Yuliya Ilchuk: "The Network Shape of the Russian Novel"
Register Here for Zoom Information
About this talk: The Russian novel has been traditionally regarded as the novel of ideas, in which the conflicting views on the national identity and Russia’s relationship with the “other” are presented in the dramatized narrative. After Mikhail Bakhitn’s pioneering ideas of dialogism and polyphony of Fyodor Dostoevsky’s novels it became especially common to view the novel as a balanced dramatization of conflicts among polar opposites. In my ongoing research project on the network analysis of Russian realist and modernist novels, I approach the character networks as models of an emerging liberal society which, on the one hand, captured the socio-political trends of the time and, on the other, provided Russian society with ideas on how to shape a horizontal, heterarchical structure of social structure. The different network shapes of the Russian novels from realism to modernism correspond to the underlying aesthetic and social changes of the Russian society before and after the revolution of 1917.
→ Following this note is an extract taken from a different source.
Properties predicted by machine learning for real and hypothetical materials (not simulated directly).

compound, method, remark, result
"Al₀.₉₃₇₅Ga₀.₀₆₂₅As₀.₂₅P₀.₇₅/Ga₀.₃₁₂₅Al₀.₆₈₇₅P heterojunction, coherently strained to (001)-oriented In₀.₁₂₅Al₀.₀₆₂₅Ga₀.₈₁₂₅As", ML-HSE06 + spin-orbit coupling, this method failed a lab check, electron barrier from Al₀.₉₃₇₅Ga₀.₀₆₂₅As₀.₂₅P₀.₇₅ into Al₀.₆₈₇₅Ga₀.₃₁₂₅P 0.01 eV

About this speaker: Yuliya Ilchuk’s research interests fall under the broad heading of cultural exchange, interaction, and borrowing between Russia and Ukraine. Her first book, Nikolai Gogol: Performing Hybrid Identity (University of Toronto Press, 2021), revises Gogol’s identity and texts as ambivalent and hybrid by situating them in the in-between space of Russian and Ukrainian cultures. In her ongoing research projects and teaching, she integrates traditional humanistic approaches to the text with computer assisted methods. Some of her recent projects include distant network analysis of the Russian realist novels as models of the emerging liberal society; geo-spatial analysis of the post-Soviet transformation of the city as a rhizome with multiple, non-hierarchical relationship between the old and new urban cultures; a study of Ukrainian atomopolises as spaces for the intensive implementation of lost utopian Socialist ideals; and a study of memory and space in protracted displacement in contemporary Ukrainian literature and film on/by refugees.